Look! These are the sum angle formulas, and this can be simplified to
\[\begin{bmatrix}\cos (a+b)\zeta & -\sin (a+b)\zeta\\\sin (a+b)\zeta & \cos (a+b)\zeta\end{bmatrix}\]

Now that we know this, we can say that
\[\begin{bmatrix}\cos \zeta & -\sin \zeta\\\sin \zeta & \cos \zeta\end{bmatrix}^n=\begin{bmatrix}\cos n\zeta & -\sin n\zeta\\\sin n\zeta & \cos n\zeta\end{bmatrix}\]

And, if \(\zeta=\frac{2\pi}{n}\),
\[\begin{bmatrix}\cos \zeta & -\sin \zeta\\\sin \zeta & \cos \zeta\end{bmatrix}^n=\begin{bmatrix}\cos 2\pi & -\sin 2\pi\\\sin 2\pi & \cos 2\pi\end{bmatrix}\]
\[\begin{bmatrix}\cos \zeta & -\sin \zeta\\\sin \zeta & \cos \zeta\end{bmatrix}^n=\begin{bmatrix}1 & 0\\0 & 1\end{bmatrix}\]
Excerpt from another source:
First-principles data

Calculations on Ag₅Al in Cmmm, No. 65 with r²SCAN yield a volume of 17 Å³/atom. Calculations on a (100) slab of PtSn₂ in P2₁/c, No. 14 (12.1 Å thick layer) with r²SCAN yield a WF of 4.3 eV. With r²SCAN, we obtain for Pb₇Se₆Te in C2/m, No. 12 a ΔEf of -0.6 eV/atom. With HSE06, we obtain for a (010) slab of BaIr₂Sn₂ (approximately 12 Å thick, indexed in the ordered unit cell, with Pb on the outermost Sn sites) a calculated band gap of 0.0 eV. With r²SCAN, we obtain for ScInN2 in P3m1 a volume of 15 Å³/atom. Calculations on a (10-10) slab of Sc₃RuRh₂Ga₃ in P-62m, No. 189 (18.9 Å thick layer) with r2SCAN+SOC (remark: doubtful: it includes the strain energy of another functional's geometry) yield a specific surface energy of 1.7 J/m2. Calculations on ZrAuAl in F-43m with r²SCAN yield a polycrystalline longitudinal sound velocity of 4.971 km s⁻¹, a speed of sound (shear waves, polycrystal) of 2.674 km s⁻¹ and a Debye temperature from elastic constants of 323.4 K. With r²SCAN, we obtain for a (10-10) slab of ScPdGa in P-62m, No. 189 (6.3 Å thick layer) a specific surface energy of 1.7 J/m2. With HSE06+D3, we obtain for a sheet of HfPt2S6 in R-3 (2 layers) a valence band maximum below the vacuum level of 6.8 eV. With PBEsol, we obtain for Pd₆Au₄MgAl in Amm2, No. 38 a DOS within ~0.4 eV of EF of 0.350 states/eV per atom and a mixing enthalpy with respect to Cmmm Pd₃Au₂Al and Cmmm Pd₃Au₂Mg of -1.826 meV per atom. Calculations on a neutral H vacancy defect (Vac_H) (2-fold site) in K₂AlH₅ in P4/mmm, No. 123 (32-atom supercell) with PBEsol yield a M_tot per cell of 1 Bohr magnetons and a highest spin moment of any atom of 0.024 Bohr magnetons. Calculations on Nb substituting for Zn in spinel ZnGa2O4 in Fd-3m (1 in 4) with PBEsol yield an energy of substitution of 2.5 eV. Calculations on Sc2AsSb in P4/mmm with PBEsol yield a volume of 22 Å³/atom. Calculations on KTlSe₂ in I4/mcm, No. 140 with HSE06 yield a calculated minimum direct energy gap of 2.016 eV. With PBEsol, we obtain for the (101) surface of MgSc4Al5 in P4/mmm (9.3 Å film) a specific surface energy of 1.5 J/m2. Calculations on Ti₁₂Ir₂CuNi in Fm-3, No. 202 with MACE-MPA-0 (machine-learned potential) yield a volume of 15 Å³/atom. With PET-OMat-S (machine-learned potential), we obtain for LaYBC₂ in I4mm, No. 107 a polycrystalline shear modulus in the Voigt-Reuss-Hill approximation of 28.01 GPa, a polycrystalline Young's modulus (Hill) of 77.11 GPa, a C11 of 188.1 GPa, a C12 of 82.53 GPa, a C13 of 28.33 GPa and a C33 of 282.2 GPa. With r²SCAN, we obtain for a neutral Nb-on-vanadium antisite (Nb_V) in NbVC in C2/m, No. 12 (36-atom supercell) a DOS within ~0.4 eV of EF of 0.514 states/eV per atom. With HSE06, we obtain for Mg₂Hg₄MnZnTe₈ in I-42m, No. 121 a net spin moment of 0.3 μB per atom. With rev-vdW-DF2, we obtain for Nb₂Se in P4/nmm, No. 129 a ΔEf of -0.5 eV/atom. Calculations on the (100) surface of AgAlO2 in Pna21 (5.3 Å film) with HSE06 yield an electron affinity (EA) of 3.2 eV. With PBEsol, we obtain for Nb₈Mn₃Fe₅ in Pm-3m, No. 221 a C44 of 59.12 GPa, a maximum zone-centre phonon frequency ω_max of the modelled cell of 274.5 cm⁻¹, a highest spin moment of any atom of 1.162 Bohr magnetons, a mixing enthalpy with respect to Pm-3m NbMn and Pm-3m NbFe of 10.17 meV per atom, a VRH Poisson's ratio of 0.362 and a polycrystalline longitudinal sound velocity of 5.979 km s⁻¹. With HSE06, we obtain for a neutral Cu vacancy defect (Vac_Cu) (12-fold site) in MgCu₅ in P6/mmm, No. 191 (36-atom supercell) a DOS within ~0.4 eV of EF of 0.270 states/eV per atom. With MS-PBEl, we obtain for a two-dimensional (2D) nanosheet of CaGe₂As₂ in R-3m, No. 166 (2-layer slab) a valence band maximum below the vacuum level of 3.9 eV.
Simulation summary

r2SCAN predicts that Sc2PtS (Cmcm) has a single-crystal elastic constant C11 of 168 GPa, a single-crystal elastic constant C12 of 51.6 GPa, a single-crystal elastic constant C13 of 111 GPa, a single-crystal elastic constant C22 of 212 GPa, a single-crystal elastic constant C23 of 80.2 GPa and a single-crystal elastic constant C33 of 174 GPa. r²SCAN+rVV10 predicts that Cs2CaCe2Se6 (C2/m, monoclinic) has a pressure coefficient of the band gap dE_g/dP of 39.2 meV/GPa, a computed band gap volume deformation potential of -1.10 eV, a computed rate of change of the minimum vertical gap with the natural logarithm of volume of -1.11 eV and a bulk modulus of 28.0 GPa. r2SCAN predicts that Na5PaO5 (C2/m, monoclinic) has an average Bader volume per Na atom of 9.0 Å3, an average Bader volume per Pa atom of 16.1 Å3 and an average Bader volume per O atom of 18.9 Å3. r2SCAN gives BaCrS2 (P4/nmm, tetragonal) a volume of 24.4 Å^3/atom. r²SCAN+rVV10 gives CuAsF5 (C2/c) an effective mass of electrons in the layer plane of 15 m₀, a density of states effective mass for electrons of 16 m₀, a CB effective density of states at 300 K of 1.7e+21 cm⁻³, an energy difference from the first conduction band to the next with the same spin of 2.96 eV, a mh of 8.7 m₀ and an in-plane hole effective mass of 8.2 m₀. r2SCAN gives VNi6Zn (P4/mmm) a 3d-projected electron count per V site in the occupied bands of 3.9, a V 3d-band center vs. EF (occupied states) of -2.81 eV, a 3d-projected electron count per Ni site in the occupied bands of 8.9, a Ni 3d-band center vs. EF (occupied states) of -2.07 eV, a 3d-projected electron count per Zn site in the occupied bands of 10 and a Zn 3d-band center vs. EF (occupied states) of -7.29 eV. r2SCAN predicts that La3Ag4Al2 (C2/m) has a plasma frequency ωp of 3.18 eV, a Fermi velocity vF (rms) of 3.32 ×10⁵ m/s, a product of electrical resistivity ρ and carrier mean free path λ of 18.4 ×10⁻¹⁶ Ω m², a minimum plasma frequency of 2.62 eV, a plasma frequency along the direction where it is highest of 3.43 eV and a resistivity scaling figure of merit ρλ for the best axis of 16.2 ×10⁻¹⁶ Ω m². r2SCAN predicts that TaNiB (Cmcm, orthorhombic) has a single-crystal elastic constant C44 of 143 GPa, a single-crystal elastic constant C55 of 248 GPa and a single-crystal elastic constant C66 of 163 GPa.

Thus it is proven. Because of the relationship previously established between matrices and rational functions, if
\[f(x)=\frac{x\cos\zeta-\sin\zeta}{x\sin\zeta-\cos\zeta}\]
and
\[\zeta=\frac{2\pi}{n}\]
then
\[f^n(x)=x\]